Study of electro-migration resistivity of micro bump using SnBi solder

There has been a great discussion about electro-migration behavior in semiconductor area. And it has been often discussed that electro-migration behavior of the flip chip package using Sn-Ag bump. However, little study has been done to explore the electro-migration behavior of low temperature solder such as a Sn-Bi solder. In this report, we investigated electro-migration behaviors of micro pillar bump (100 μm diameter) and fine pitch micro bump (25 μm diameter) using Sn57wt%Bi solder. In the case of micro pillar bump, Bi quickly migrated and accumulated on the anode side (Cu pillar) and Sn migrated to the cathode side (substrate pad). And interconnect resistance was quickly increased 80 % from initial during about 150 hours. There was no electrically break failure and it was stabilized at 80% of initial resistance for more than 2800 hours. On the other hand, in the case of fine pitch micro bump, almost of Sn atoms were consumed to form Cu-Sn or Ni-Sn intermetallic compounds (IMCs) after bonding process.
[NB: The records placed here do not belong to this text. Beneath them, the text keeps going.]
Fm-3m NaCl(100) on Cmc21 BaMgF4(010) by ML-r²SCAN+rVV10 with HSE06 band edges → valence band offset (NaCl relative to BaMgF4) 2.66 eV
film of BaSnO3(100) (Pm-3m) on CuGaO2(01-12) (R-3m) by ML-r²SCAN+rVV10 with HSE06 band edges → valence band offset (BaSnO3 relative to CuGaO2) -2.01 eV
film of KZnF3(110) (Pm-3m) on ZrO2(001) (P4_2/nmc) by ML-r²SCAN+rVV10 with HSE06 band edges → valence band offset (KZnF3 relative to ZrO2) -0.83 eV
film of SnWO4(010) (Pnna) on TmOI(001) (P4/nmm) by ML-r²SCAN+rVV10 with HSE06 band edges (remark: 4f levels left out) → valence band offset (SnWO4 relative to TmOI) 1.16 eV
Fm-3m KF(100) on P42/mnm TiO2(110) by ML-r²SCAN+rVV10 with HSE06 band edges → valence band offset (KF relative to TiO2) -1.27 eV
Pa-3 MgTe2(110) on P42/nmc ZrO2(001) by ML-r²SCAN+rVV10 with HSE06 band edges → valence band offset (MgTe2 relative to ZrO2) 3.74 eV
film of AgGaS2(101) (I-42d) on MnTe(10-12) (P6_3/mmc) by ML-r²SCAN+rVV10 with HSE06 band edges → valence band offset (AgGaS2 relative to MnTe) -1.18 eV
film of HgI2(001) (P4_2/nmc) on CuAlS2(11-20) (P3m1) by ML-r²SCAN+rVV10 with HSE06 band edges → valence band offset (HgI2 relative to CuAlS2) -0.85 eV
R-3m RbSmSe2(10-14) on I41/amd TaBO4(110) by ML-r²SCAN+rVV10 with HSE06 band edges (remark: 4f levels left out) → valence band offset (RbSmSe2 relative to TaBO4) 3.74 eV
film of MoS2(0001) (P6_3/mmc) on Nd2O2Se(0001) (P-3m1), fit 2 by ML-r²SCAN+rVV10 with HSE06 band edges (remark: 4f levels left out) → valence band offset (MoS2 relative to Nd2O2Se) -0.58 eV
Cmc21 BaZnF4(110) on F-43m GaAs(110) by ML-r²SCAN+rVV10 with HSE06 band edges → valence band offset (BaZnF4 relative to GaAs) -4.55 eV
R-3 BaSnF6(01-12) on P4/nmm NdOCl(001) by ML-r²SCAN+rVV10 with HSE06 band edges (remark: 4f levels left out) → valence band offset (BaSnF6 relative to NdOCl) -3.39 eV
film of PbS(100) (Fm-3m) on HfO2(110) (Fm-3m) by ML-r²SCAN+rVV10 with HSE06 band edges → valence band offset (PbS relative to HfO2) 2.57 eV
film of Ba2OTe(001) (P4/nmm) on ZrO2(001) (P4_2/nmc) by ML-r²SCAN+rVV10 with HSE06 band edges → valence band offset (Ba2OTe relative to ZrO2) 3.62 eV
film of CaI2(0001) (P-3m1) on Sb2TeSe2(0001) (R3m) by ML-r²SCAN+rVV10 with HSE06 band edges → valence band offset (CaI2 relative to Sb2TeSe2) -1.88 eV
film of CdS(10-10) (P6_3mc) on CdSe(11-20) (P6_3mc), fit 3 by ML-r²SCAN+rVV10 with HSE06 band edges → valence band offset (CdS relative to CdSe) -0.44 eV
film of ZnGeP2(100) (I-42d) on CaNb2O6(100) (Pbcn) by ML-r²SCAN+rVV10 with HSE06 band edges → valence band offset (ZnGeP2 relative to CaNb2O6) 2.64 eV
film of Ge(110) (Fd-3m) on SnO2(100) (P4_2/mnm), fit 2 by ML-r²SCAN+rVV10 with HSE06 band edges → valence band offset (Ge relative to SnO2) 3.35 eV
film of GdAlO3(100) (Pnma) on Ge(100) (Fd-3m) by ML-r²SCAN+rVV10 with HSE06 band edges (remark: 4f levels left out) → valence band offset (GdAlO3 relative to Ge) -4.20 eV
film of SrTe(100) (Fm-3m) on CuInS2(101) (I-42d) by ML-r²SCAN+rVV10 with HSE06 band edges → valence band offset (SrTe relative to CuInS2) 0.09 eV
F-43m GaN(100) on F-43m CdTe(110) by ML-r²SCAN+rVV10 with HSE06 band edges → valence band offset (GaN relative to CdTe) -1.41 eV
film of SrAl4O7(100) (C2/c) on Ge(110) (Fd-3m), fit 2 by ML-r²SCAN+rVV10 with HSE06 band edges → valence band offset (SrAl4O7 relative to Ge) -3.44 eV
P42/ncm AuBr(001) on I4/mmm XeF2(101) by ML-r²SCAN+rVV10 with HSE06 band edges → valence band offset (AuBr relative to XeF2) 2.58 eV
film of CdCN2(01-12) (R-3m) on ZnSiO3(110) (C2/c) by ML-r²SCAN+rVV10 with HSE06 band edges → valence band offset (CdCN2 relative to ZnSiO3) 2.22 eV
P42/mnm SnO2(101) on Cmc21 Sr2Nb2O7(010) by ML-r²SCAN+rVV10 with HSE06 band edges → valence band offset (SnO2 relative to Sr2Nb2O7) -0.03 eV
Pnma GdAlO3(100) on P4/nmm BaHBr(001) by ML-r²SCAN+rVV10 with HSE06 band edges (remark: 4f levels left out) → valence band offset (GdAlO3 relative to BaHBr) -1.57 eV
Fm-3m BaF2(110) on I-42d ZnSnAs2(110), fit 2 by ML-r²SCAN+rVV10 with HSE06 band edges → valence band offset (BaF2 relative to ZnSnAs2) -5.30 eV
film of PbS(100) (Fm-3m) on NaH(100) (Fm-3m) by ML-r²SCAN+rVV10 with HSE06 band edges → valence band offset (PbS relative to NaH) 1.65 eV
Fm-3m KCl(110) on P-4m2 AlInP2(112) [zincblende (110)] by ML-r²SCAN+rVV10 with HSE06 band edges → valence band offset (KCl relative to AlInP2) -3.39 eV
film of ZnSiN2(010) (Pna2_1) on InP(100) (F-43m) by ML-r²SCAN+rVV10 with HSE06 band edges → valence band offset (ZnSiN2 relative to InP) -1.37 eV
P-3m1 CaI2(0001) on F-43m GaAs(100), fit 2 by ML-r²SCAN+rVV10 with HSE06 band edges → valence band offset (CaI2 relative to GaAs) -2.52 eV
film of ZnTe(110) (F-43m) on SiC(100) (F-43m), fit 2 by ML-r²SCAN+rVV10 with HSE06 band edges → valence band offset (ZnTe relative to SiC) 0.91 eV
compound; symmetry; system; functional; remark; result
Rb₃SbO₃Se(123̄2) surface; R3m; -; ML-r²SCAN+rVV10; -; surface energy 0.37 J/m²
SrCa₂ZnN; P4/mmm; Zn–Ca exchange defect, charge: 0; ML-r²SCAN; -; energy to exchange two nearby atoms 2.30 eV
amorphous Co81B11Fe5Hf3; -; -; ML-r²SCAN; a learned potential made the glass; formation energy 0.04 eV/atom
Al(La) alloy at 550 K; -; -; ML-r²SCAN; -; free energy of segregation to grain boundaries -1.81 eV
As₂SeO₈; C2/m; temperature: 300; ML-r²SCAN+rVV10; -; mean lattice thermal conductivity with one isotope of each element at 300 K by the Boltzmann equation in r2SCAN 15.2 W/(m K)
ScW₂Al(100) surface; Fm3̄m; -; ML-r²SCAN; -; surface energy 1.57 J/m²
amorphous SnO₂/Al₂O₃-doped ZnO (18.6 mol% SnO₂ and 3.1 mol% Al₂O₃); -; -; ML-r²SCAN+rVV10; a learned potential made the glass; Young's modulus 104 GPa
ML MoSe₂ in contact with Nb₂CS₂; -; -; ML-r²SCAN+rVV10 with HSE06 band edges; this method failed a lab check; electron barrier 1.64 eV
a-ZrO₂ with an Al₃Ag metal gate; -; -; ML-r²SCAN; "a learned potential made the glass; this method failed a lab check"; effective work function 3.61 eV
ordered In₀.₂₅Ga₁.₇₅O₃; P1̄; Sn-on-O substitution (Sn_O), Δμ at the growth limit of lowest defect ΔHf; ML-r²SCAN with HSE06 band edges; further charges may be stable; formation energy with Fermi level in mid gap 2.66 eV
NiSi₂(110)/Ag₃PS₄(110); -; -; ML-r²SCAN+rVV10 with HSE06 band edges; this method failed a lab check; electron barrier 1.15 eV
LiYF₄(101) (scheelite type) with a TiN(001) overlayer; -; -; ML-r²SCAN+rVV10 with HSE06 band edges; -; electron barrier 2.59 eV
C₁₄H₈O₄; P2₁/c; -; ML-r²SCAN+rVV10; -; shear modulus 6.8 GPa
Tl₃PmSe₃; P2₁/m; -; ML-HSE06; 4f levels left out; estimated band gap 1.39 eV
CaO(001) (rock salt type) with a Na(110) overlayer; -; -; ML-r²SCAN+rVV10 with HSE06 band edges; -; electron barrier 1.86 eV
Rb₃Ba₂TaO₆; C2/m; -; ML-r²SCAN+rVV10; -; bulk modulus 70 GPa
Sc₂SiTe(101̄4) surface; R3̄m; -; ML-r²SCAN; -; work function 4.27 eV
Rb2Zn2Te3; C2/c; -; ML-r²SCAN+rVV10; -; mean lattice thermal conductivity with one isotope of each element at 300 K by the Boltzmann equation in r2SCAN 0.66 W/(m K)
Ag₂MgSnS₄; I4̄; As-on-Sn substitution (As_Sn), Δμ at the growth limit of lowest defect ΔHf; ML-r²SCAN with HSE06 band edges; further charges may be stable; formation energy with Fermi level in mid gap 0.75 eV
Mg₂Pd₃Ag(230) surface; Cmmm; -; ML-r²SCAN; -; surface energy 1.31 J/m²
LaMg₂Ga₄; Immm; La–Mg exchange defect, charge: 0; ML-r²SCAN; -; energy to exchange two nearby atoms 1.70 eV
amorphous Ge95Al5 oxynitride with 14% N; -; -; ML-r²SCAN; a learned potential made the glass; formation energy -1.90 eV/atom
a-Zr₀.₈Sm₀.₂O₁.₃₈N₀.₃₅ on top of GaN; -; -; ML-r²SCAN with hybrid band edges; "a learned potential made the glass; this method failed a lab check; 4f levels left out"; electron barrier 0.95 eV
amorphous Al₂O₃-TiO₂-BaO (32.1 mol% TiO₂ and 21.9 mol% BaO, balance Al₂O₃); -; -; ML-r²SCAN with HSE06's shift; "a learned potential made the glass; this method failed a lab check"; estimated Tauc gap 4.62 eV
SrSe(100)/CaNb₂O₄(010) interface; -; -; ML-r²SCAN+rVV10; this method failed a lab check; work of separation 0.71 J/m²
ML PbI₂ in contact with Zn(101̄0); -; -; ML-r²SCAN+rVV10; -; unrelaxed work of separation 0.25 J/m²
Ir₄Ni₅(103) surface; P4̄c2; -; ML-r²SCAN; -; surface energy 2.38 J/m²
amorphous Sc₂O₃/La₂O₃-doped SiO₂ (17.6 mol% Sc₂O₃ and 3.6 mol% La₂O₃); -; -; ML-r²SCAN; a learned potential made the glass; estimated gap with tail states 4.33 eV
a-Al₂O₃ with a largely disordered Mg₃Mo metal gate; -; -; ML-r²SCAN; "a learned potential made the glass; this method failed a lab check"; effective work function 3.40 eV
ordered Mg₀.₇₅Zn₀.₂₅Se(100) surface; P4̄3m; from the bulk band edges; ML-r²SCAN+rVV10; -; ionization potential 6.42 eV
CaIn9Ga4Pd3; F-43m; -; ML-r²SCAN; -; plasma frequency 3.73 eV
Tl₃NbSe₂O₂; Cmm2; I-on-Se substitution (I_Se); ML-r²SCAN+rVV10 with HSE06 band edges; further charges may be stable; transition level above valence band (0/-1) 1.99 eV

At the ML-r2SCAN with HSE06's shift level, a-W–In–Si–O (14.6 at.% W, 12.2 at.% In, 3.7 at.% Si and 69.5 at.% O) (remark: a learned potential made the glass; this method failed a lab check) shows a real part of the refractive index at 633 nm of 1.888.
According to ML-r2SCAN with HSE06's shift, a-Hf–Al–Ti–O (16 at.% Hf, 13.1 at.% Al, 6.4 at.% Ti and 64.5 at.% O) (remark: a learned potential made the glass; this method failed a lab check) has a real part of the refractive index at 633 nm of 2.020.
At the ML-r2SCAN with HSE06's shift level, amorphous N oxynitride with 50% N (remark: a learned potential made the glass; this method failed a lab check) shows a real part of the refractive index at 633 nm of 1.730.
At the ML-r2SCAN with HSE06's shift level, amorphous Si67N20Fe13 oxynitride with 20% N (remark: a learned potential made the glass; this method failed a lab check) shows a real part of the refractive index at 633 nm of 1.738.
At the ML-r2SCAN with HSE06's shift level, a-Pb–Al–Ga–O (19.8 at.% Pb, 12.3 at.% Al, 11.9 at.% Ga and 56 at.% O) (remark: a learned potential made the glass; this method failed a lab check) shows a real part of the refractive index at 633 nm of 2.093.
At the ML-r2SCAN with HSE06's shift level, amorphous La64Mo27Si9 oxynitride with 50% N (remark: a learned potential made the glass; this method failed a lab check) shows a real part of the refractive index at 633 nm of 2.365.
According to ML-r2SCAN with HSE06's shift, a-Y–Sc–Ta–O (18.1 at.% Y, 16.5 at.% Sc, 3.8 at.% Ta and 61.5 at.% O) (remark: a learned potential made the glass; this method failed a lab check) has a real part of the refractive index at 633 nm of 2.055.
According to ML-r2SCAN with HSE06's shift, amorphous Sn46Ga44Te10 oxide (remark: a learned potential made the glass; this method failed a lab check) has a real part of the refractive index at 633 nm of 2.019.
According to ML-r2SCAN with HSE06's shift, amorphous P36Si35Ge29 oxide (remark: a learned potential made the glass; this method failed a lab check) has a real part of the refractive index at 633 nm of 1.546.
At the ML-r2SCAN with HSE06's shift level, a-In–Sn–Zn–O (17.1 at.% In, 11.9 at.% Sn, 10.7 at.% Zn and 60.2 at.% O) (remark: a learned potential made the glass; this method failed a lab check) shows a real part of the refractive index at 633 nm of 2.111.
At the ML-r2SCAN with HSE06's shift level, a-Ti–Si–O–N (23.9 at.% Ti, 14 at.% Si, 34.8 at.% O and 27.3 at.% N) (remark: a learned potential made the glass; this method failed a lab check) shows a real part of the refractive index at 633 nm of 2.381.
At the ML-r2SCAN with HSE06's shift level, a-In–Zn–Ga–O (17.8 at.% In, 17.4 at.% Zn, 8.3 at.% Ga and 56.5 at.% O) (remark: a learned potential made the glass; this method failed a lab check) shows a real part of the refractive index at 633 nm of 2.079.
At the ML-r2SCAN with HSE06's shift level, amorphous Ni47B33Zn20 oxide (remark: a learned potential made the glass; this method failed a lab check) shows a real part of the refractive index at 633 nm of 1.823.
At the ML-r2SCAN with HSE06's shift level, a-Si–Al–Mg–O (27.8 at.% Si, 5.6 at.% Al, 1.4 at.% Mg and 65.3 at.% O) (remark: a learned potential made the glass; this method failed a lab check) shows a real part of the refractive index at 633 nm of 1.489.
According to ML-r2SCAN with HSE06's shift, a-Zn–Sn–In–O (22.9 at.% Zn, 14.6 at.% Sn, 4.2 at.% In and 58.3 at.% O) (remark: a learned potential made the glass; this method failed a lab check) has a real part of the refractive index at 633 nm of 2.085.
At the ML-r2SCAN with HSE06's shift level, a-Si–Hf–Ti–O (22 at.% Si, 7.3 at.% Hf, 4 at.% Ti and 66.7 at.% O) (remark: a learned potential made the glass; this method failed a lab check) shows a real part of the refractive index at 633 nm of 1.665.
According to ML-r2SCAN with HSE06's shift, a-Al–Si–La–Hf–O–N (31.9 at.% Al, 3.3 at.% Si, 3.7 at.% La, 2 at.% Hf, 49 at.% O and 10 at.% N) (remark: a learned potential made the glass; this method failed a lab check) has a real part of the refractive index at 633 nm of 1.808.
According to ML-r2SCAN with HSE06's shift, a-Si–B–Ca–O (17.1 at.% Si, 16.8 at.% B, 3.4 at.% Ca and 62.8 at.% O) (remark: a learned potential made the glass; this method failed a lab check) has a real part of the refractive index at 633 nm of 1.492.
At the ML-r2SCAN with HSE06's shift level, a-Si–Hf–O (19.3 at.% Si, 14 at.% Hf and 66.7 at.% O) (remark: a learned potential made the glass; this method failed a lab check) shows a real part of the refractive index at 633 nm of 1.704.
At the ML-r2SCAN with HSE06's shift level, a-Te–Zr–O (29.7 at.% Te, 3.7 at.% Zr and 66.7 at.% O) (remark: a learned potential made the glass; this method failed a lab check) shows a real part of the refractive index at 633 nm of 2.166.
According to ML-r2SCAN with HSE06's shift, a-SiN:H (47 at.% Si, 24 at.% N and 29 at.% H, ρ = 1.859 g/cm³) (remark: a learned potential made the glass; this method failed a lab check) has a real part of the refractive index at 633 nm of 2.426.
At the ML-r2SCAN with HSE06's shift level, a-Lu–Hf–Ga–O (33.4 at.% Lu, 3.5 at.% Hf, 2.4 at.% Ga and 60.7 at.% O) (remark: a learned potential made the glass; this method failed a lab check) shows a real part of the refractive index at 633 nm of 1.991.
According to ML-r2SCAN with HSE06's shift, a-B–W–Si–O (25 at.% B, 6.7 at.% W, 3.5 at.% Si and 64.7 at.% O) (remark: a learned potential made the glass; this method failed a lab check) has a real part of the refractive index at 633 nm of 1.606.
At the ML-r2SCAN with HSE06's shift level, a-W–Ca–Ta–Zr–O (11.5 at.% W, 7.8 at.% Ca, 6.2 at.% Ta, 5.6 at.% Zr and 68.9 at.% O) (remark: a learned potential made the glass; this method failed a lab check) shows a real part of the refractive index at 633 nm of 1.951.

The resistance increase was less than 9 %, it is stabilized even for more than 2200 hours and there were no electrically break failure. Additionally, it is evident from electromagnetic field simulation that the maximum current density of the fine pitch micro bump are less than half compared with that of Cu-pillar bumps. Fine pitch micro bump using Sn57 Bi solder is promising candidates for the bonding technology of high performance packages.